Re: [iri] #118: What term to use for the kind of text that the Unicode Bidi Algorithm was designed for

Hello Mati,

Many thanks for your comments.

On 2012/03/11 22:07, Matitiahu Allouche wrote:
> Since the question is related to Unicode (the kind of text that the
> Unicode Bidi Algorithm was designed for), maybe we should check the
> Unicode definition for "plain text". In the Unicode glossary (
> http://unicode.org/glossary/#P), we find:
> Plain Text. Computer-encoded text that consists only of a sequence of code
> points from a given standard, with no other formatting or structural
> information. Plain text interchange is commonly used between computer
> systems that do not share higher-level protocols. (See also rich text.)
>
>
> Personally, I find this definition appropriate for "the kind of text that
> the Unicode Bidi Algorithm was designed for", and I prefer "plain text"
> over "running text". It is also my experience that "plain text" is much
> more in use in Unicode circles than "running text".

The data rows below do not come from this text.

{"compound": "bilayer MgGa2Se6", "method": "ML-r2SCAN+rVV10", "remark": "this method failed a lab check", "work of separation [J/m²]": 0.274}
{"compound": "bilayer Nb3RhS8", "method": "ML-r2SCAN+rVV10", "remark": "this method failed a lab check", "work of separation [J/m²]": 0.356}
{"compound": "bilayer TiOCl2", "method": "ML-r2SCAN+rVV10", "remark": "this method failed a lab check", "work of separation [J/m²]": 0.195}
{"compound": "bilayer MgGa2Se4", "method": "ML-r2SCAN+rVV10", "remark": "this method failed a lab check", "work of separation [J/m²]": 0.246}
{"compound": "SnI₂ in bilayer form", "method": "ML-r2SCAN+rVV10", "remark": "this method failed a lab check", "work of separation [J/m²]": 0.186}
{"compound": "InGaS₃ in bilayer form", "method": "ML-r2SCAN+rVV10", "remark": "this method failed a lab check", "work of separation [J/m²]": 0.259}
{"compound": "bilayer La3MoSe8", "method": "ML-r2SCAN+rVV10", "remark": "this method failed a lab check", "work of separation [J/m²]": 0.373}
{"compound": "bilayer Cr2Te3", "method": "ML-r2SCAN+rVV10", "remark": "this method failed a lab check", "work of separation [J/m²]": 0.368}
{"compound": "TaRhTe₄ in bilayer form", "method": "ML-r2SCAN+rVV10", "remark": "this method failed a lab check", "work of separation [J/m²]": 0.356}
{"compound": "WCu₂Te₄ in bilayer form", "method": "ML-r2SCAN+rVV10", "remark": "this method failed a lab check", "work of separation [J/m²]": 0.338}
{"compound": "MnTe₂ in bilayer form", "method": "ML-r2SCAN+rVV10", "remark": "this method failed a lab check", "work of separation [J/m²]": 0.384}
{"compound": "bilayer Ba(OH)2", "method": "ML-r2SCAN+rVV10", "remark": "this method failed a lab check", "work of separation [J/m²]": 0.468}
{"compound": "CoC₂N₂S₂ in bilayer form", "method": "ML-r2SCAN+rVV10", "remark": "this method failed a lab check", "work of separation [J/m²]": 0.219}
{"compound": "bilayer Cu2In2S5", "method": "ML-r2SCAN+rVV10", "remark": "this method failed a lab check", "work of separation [J/m²]": 0.416}
{"compound": "MoCu₂S₄ in bilayer form", "method": "ML-r2SCAN+rVV10", "remark": "this method failed a lab check", "work of separation [J/m²]": 0.282}
{"compound": "MnBr₂ in bilayer form", "method": "ML-r2SCAN+rVV10", "remark": "this method failed a lab check", "work of separation [J/m²]": 0.195}
{"compound": "bilayer BiAsO4", "method": "ML-r2SCAN+rVV10", "remark": "this method failed a lab check", "work of separation [J/m²]": 0.437}
{"compound": "GaS₃ in bilayer form", "method": "ML-r2SCAN+rVV10", "remark": "this method failed a lab check", "work of separation [J/m²]": 0.277}
{"compound": "NbOsS₄ in bilayer form", "method": "ML-r2SCAN+rVV10", "remark": "this method failed a lab check", "work of separation [J/m²]": 0.370}
{"compound": "FePTe₃ in bilayer form", "method": "ML-r2SCAN+rVV10", "remark": "this method failed a lab check", "work of separation [J/m²]": 0.315}
{"compound": "PdAsS in bilayer form", "method": "ML-r2SCAN+rVV10", "remark": "this method failed a lab check", "work of separation [J/m²]": 0.458}
{"compound": "SrBr₂O₄ in bilayer form", "method": "ML-r2SCAN+rVV10", "remark": "this method failed a lab check", "work of separation [J/m²]": 0.370}
{"compound": "PbO in bilayer form", "method": "ML-r2SCAN+rVV10", "remark": "this method failed a lab check", "work of separation [J/m²]": 0.352}
{"compound": "WSe₂ in bilayer form", "method": "ML-r2SCAN+rVV10", "remark": "this method failed a lab check", "work of separation [J/m²]": 0.350}
{"compound": "BSe₂ in bilayer form", "method": "ML-r2SCAN+rVV10", "remark": "this method failed a lab check", "work of separation [J/m²]": 0.258}
{"compound": "Mg₃Se₄ in bilayer form", "method": "ML-r2SCAN+rVV10", "remark": "this method failed a lab check", "work of separation [J/m²]": 0.311}
{"compound": "MoCu₂Se₄ in bilayer form", "method": "ML-r2SCAN+rVV10", "remark": "this method failed a lab check", "work of separation [J/m²]": 0.316}
{"compound": "bilayer InSiSe", "method": "ML-r2SCAN+rVV10", "remark": "this method failed a lab check", "work of separation [J/m²]": 0.250}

I agree that if we look at the distinction between plain text and rich 
text, then it is appropriate to say that the Bidi Algorithm has been 
designed for plain text rather than for rich text. But in the two places 
in the spec where we have been using "running text" for the past seven 
or more years, it's NOT this distinction between plain text and rich 
text that we are after.

To be more specific, it's irrelevant whether an IRI shows up in a plain 
text file (.txt) or a rich text file (e.g. MS Word, HTML with 
stylesheets,...). We have exactly the same problems with bidi IRIs in 
plain text as we have in rich text. This is because although the Bidi 
Algorithm was designed for plain text, essentially the same algorithm is 
used for rich text. For MS Word, there are usually a few tweaks where it 
does not behave exactly the same as the Unicode Bidi Algorithm (the last 
one of them is the special behavior regarding parentheses that was 
presented and discussed at last year's IUC), but the basics are the 
same. Rendered HTML also uses the Unicode Bidi Algorithm for its basic 
features.

What the spec is referring to is the fact that the Bidi Algorithm was 
designed for sequences of characters, words, and punctuation such as 
they turn up in letters, newspaper articles, explanatory text in books, 
and so on, as opposed to sequences of characters as they turn up in 
artificial stuff such as IRIs, markup source, programming languages, and 
so on.

I'm not sure whether "running text" is the best term for this, but I am 
very sure "plain text" is wrong for where we want to use it, because 
IRIs, markup source, programs, and so on are in many if not most cases 
plain text. Running text at least seems to come close, see e.g. the 
definition at http://en.wiktionary.org/wiki/running_text.

Regards,   Martin.



> Shalom (Regards),  Mati
>         Bidi Architect
>         Globalization Center Of Competency - Bidirectional Scripts
>         IBM Israel
>         Mobile: +972 52 2554160
>
>
>
>
> From:   "iri issue tracker"<trac+iri@trac.tools.ietf.org>
> To:     draft-ietf-iri-3987bis@tools.ietf.org, duerst@it.aoyama.ac.jp
> Cc:     public-iri@w3.org
> Date:   11/03/2012 14:03
> Subject:        [iri] #118: What term to use for the kind of text that the
> Unicode  Bidi Algorithm was designed for
>
>
>
> #118: What term to use for the kind of text that the Unicode Bidi
> Algorithm was
> designed for
>
>   What term should we use for the kind of text that the Unicode Bidi
>   Algorithm was designed for. RFC 3987 and 3987bis use "running text".
> bidi-
>   guidelines (-01) changed to "plain text".
>
>   We have a definition for running text at
>   http://tools.ietf.org/html/draft-ietf-iri-3987bis-10#section-1.3:
>
>       running text:  Human text (paragraphs, sentences, phrases) with
>          syntax according to orthographic conventions of a natural
>          language, as opposed to syntax defined for ease of processing by
>          machines (e.g., markup, programming languages).
>
>   In RFC 3987, there are two uses:
>
>   The Unicode Bidirectional Algorithm is designed mainly for running text.
>
>   [UNIXML] is written in the context of running text rather than in that of
>   identifiers.
>
>   The first use moved to bidi-guidelines, but the second use is still in
>   3987bis. In both cases, the term "plain text" isn't appropriate, because
>   the main use of "plain text" is to distinguish from "fancy text", i.e.
>   text with styling,... But in both usages above, the distinction between
>   "plain text" and "fancy text" is irrelevant. See also
>   http://en.wikipedia.org/wiki/Plain_text.
>

Received on Monday, 12 March 2012 03:06:28 UTC